Sunday, January 29, 2023

Revenge of the 29'er Day 3

 


Day 3: 65 miles/1,600 ft. climb

Night turned out more challenging than expected. After charging down a mix of Chana masala and salmon, I crawled into the tent and struggled to get to sleep. Then, about to fall asleep, a message comes through from Jodi. Hah, such timing. Still, happy to get it, and I only had about 11 more hours in the tent. Then I discovered that the pad would not hold air. Slowly, slowly, the air eased out, a silent killer. Periodically throughout the night, I would roll off the pad, pump in a few breaths of air and roll back on top. Even so, I got sleep–eleven hours, after all.

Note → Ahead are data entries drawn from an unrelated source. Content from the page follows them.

Calculated properties

Q: What does HSE06 give for Ti6PdIn (Pm-3) (remark: without LO-TO splitting)?
A: The highest-frequency Γ mode without LO–TO splitting is 328 1/cm.

Q: What does HSE06 give for Nb₂PtAl₃ (#65) ((001)-plane biaxial strain: -1%) (remark: without LO-TO splitting)?
A: The highest-frequency Γ mode without LO–TO splitting is 356 1/cm.

Q: What does LDA give for Ti2Pt2GeSn (R3m) (remark: without LO-TO splitting)?
A: The highest-frequency Γ mode without LO–TO splitting is 296 1/cm.

Task: estimate the PBEsol result for Al6PAs4Sb (P3m1) (remark: without LO-TO splitting).
Answer: highest-frequency Γ mode without LO–TO splitting 426 1/cm

Q: What does r2SCAN give for IrPt₂ (#164) (remark: without LO-TO splitting)?
A: The highest-frequency Γ mode without LO–TO splitting is 172 1/cm.

Task: estimate the MACE-MPA-0 (machine-learned potential) result for HfPd (P4/nmm) (remark: without LO-TO splitting).
Answer: highest-frequency Γ mode without LO–TO splitting 149 1/cm

Q: What does PBEsol give for Au₇Ge (#225) (remark: without LO-TO splitting)?
A: The highest-frequency Γ mode without LO–TO splitting is 151 1/cm.

Q: What does HSE06 give for Ca₂AuCuP₂ (#187) ((101̄0)-plane biaxial strain: +0.5%) (remark: without LO-TO splitting)?
A: The highest-frequency Γ mode without LO–TO splitting is 284 1/cm.

Q: What does PET-OMat-S (machine-learned potential) give for MoNi (#129) (lattice parameters set to TaNi values) (remark: without LO-TO splitting)?
A: The highest-frequency Γ mode without LO–TO splitting is 184 1/cm.

Task: estimate the PBEsol result for Cd₄SSeTe₂ (#111) (remark: without LO-TO splitting).
Answer: highest-frequency Γ mode without LO–TO splitting 242 1/cm

Task: estimate the PET-OMAD-S+D3(BJ) (machine-learned potential) result for LiLa₂NbO₆ (#14) (applied [001]–[010] shear of +3%) (remark: without LO-TO splitting).
Answer: highest-frequency Γ mode without LO–TO splitting 681 1/cm

Task: estimate the PBEsol result for L21 Fe2MnGa (Fm-3m) (remark: not the ground state; without LO-TO splitting).
Answer: highest-frequency Γ mode without LO–TO splitting 288 1/cm

Q: What does vdW-DF-cx give for 1T-niobium diselenide (remark: without LO-TO splitting)?
A: The highest-frequency Γ mode without LO–TO splitting is 308 1/cm.

Q: What does PBEsol give for Pb₃SSe₂ (#164) (remark: without LO-TO splitting)?
A: The highest-frequency Γ mode without LO–TO splitting is 200 1/cm.

Q: What does PBEsol give for LaAgMgGa₄ (#123) (remark: without LO-TO splitting)?
A: The highest-frequency Γ mode without LO–TO splitting is 233 1/cm.

Q: What does r2SCAN give for fluorite-type platinum dialuminide (under uniaxial strain of -1.2% in the [111] direction) (remark: without LO-TO splitting)?
A: The highest-frequency Γ mode without LO–TO splitting is 299 1/cm.

Task: estimate the PBEsol result for Ta₃W₂ (#139) (remark: without LO-TO splitting).
Answer: highest-frequency Γ mode without LO–TO splitting 183 1/cm

Q: What does MACE-MPA-0 (machine-learned potential) give for La2PtCu (Amm2) (remark: without LO-TO splitting)?
A: The highest-frequency Γ mode without LO–TO splitting is 116 1/cm.

Task: estimate the PBEsol result for RbCaSb (P4/nmm) (remark: without LO-TO splitting).
Answer: highest-frequency Γ mode without LO–TO splitting 198 1/cm

Task: estimate the r2SCAN result for lutetium pyrosilicate (#12) (remark: without LO-TO splitting).
Answer: highest-frequency Γ mode without LO–TO splitting 1107 1/cm

Q: What does r2SCAN give for BaCaMgTe₃ (#63) (remark: without LO-TO splitting)?
A: The highest-frequency Γ mode without LO–TO splitting is 279 1/cm.

Task: estimate the MEAM (force field) result for PdCu2 (C2/m) (+1.2% uniaxial strain along [100]) (remark: without LO-TO splitting).
Answer: highest-frequency Γ mode without LO–TO splitting 208 1/cm

Task: estimate the HSE06 result for vanadium diboride (#166) (remark: without LO-TO splitting).
Answer: highest-frequency Γ mode without LO–TO splitting 1000 1/cm

Task: estimate the PBEsol result for L12 Pd₃Ag ((001)-plane biaxial strain: -2.25%) (remark: without LO-TO splitting).
Answer: highest-frequency Γ mode without LO–TO splitting 232 1/cm

Task: estimate the r2SCAN result for MoAlB₄ (#191) (remark: without LO-TO splitting).
Answer: highest-frequency Γ mode without LO–TO splitting 910 1/cm

Q: What does LC-ωPBE give for HfSn₂O₆ (#162) (under uniaxial strain of +1.2% in the [0001] direction) (remark: without LO-TO splitting)?
A: The highest-frequency Γ mode without LO–TO splitting is 756 1/cm.

Q: What does r2SCAN give for BaCdOPo (#186) ((101̄0) biaxial strain, ε∥ = +2.25%, ε⊥ = 0) (remark: without LO-TO splitting)?
A: The highest-frequency Γ mode without LO–TO splitting is 480 1/cm.

Task: estimate the r2SCAN result for Cd₃ZnS₃Se (#160) (remark: without LO-TO splitting).
Answer: highest-frequency Γ mode without LO–TO splitting 287 1/cm

Task: estimate the MACE-MPA-0 (machine-learned potential) result for Mg₆NiPtPd₄ (#139) (under uniaxial strain of -0.8% in the [001] direction) (remark: doubtful: it relaxed to a cell whose proportions differ from the given one's by over 8%; without LO-TO splitting).
Answer: highest-frequency Γ mode without LO–TO splitting 286 1/cm

Q: What does HISS give for niobium monoselenide (#194) (lattice parameters set to NbS values) (remark: without LO-TO splitting)?
A: The highest-frequency Γ mode without LO–TO splitting is 313 1/cm.

Q: What does PBEsol give for Mg2Ru2P (P4/mbm) (remark: without LO-TO splitting)?
A: The highest-frequency Γ mode without LO–TO splitting is 428 1/cm.

Q: What does r2SCAN give for CaZn3SeTe3 (R3m) (remark: without LO-TO splitting)?
A: The highest-frequency Γ mode without LO–TO splitting is 233 1/cm.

I grunted my way out of the little cave as the skyline brightened. While not a lot of climbing, I knew the day would be a long one, over fifty miles and some of that the bad dirt and gravel I’d been enjoying so far. The temperature hovered just below 40, not bad at about 3,000 ft. At the pass it had been in the low 20’s, a challenging bike packing zone for this hombre. I vowed to be moving by 8am. I started in the pedals at 8:05. Good work, punk.

I struggled with bad surfaces off and on, sometimes flying, sometimes bouncing like a rodeo clown off the horns of a disgruntled bull. Okay, not that bad, but I like the metaphor. Bad road, capiche?

Contrary to my feelings and impressions about a cursory glance at the route profile, I did precious little descending. The way followed a rolling traverse far above the valley floor, cutting across vast alluvial fans, titanic aprons of debris that I would come to understand better later in the day. Hard to the east, the Grapevine Mountains rose bleak and austere.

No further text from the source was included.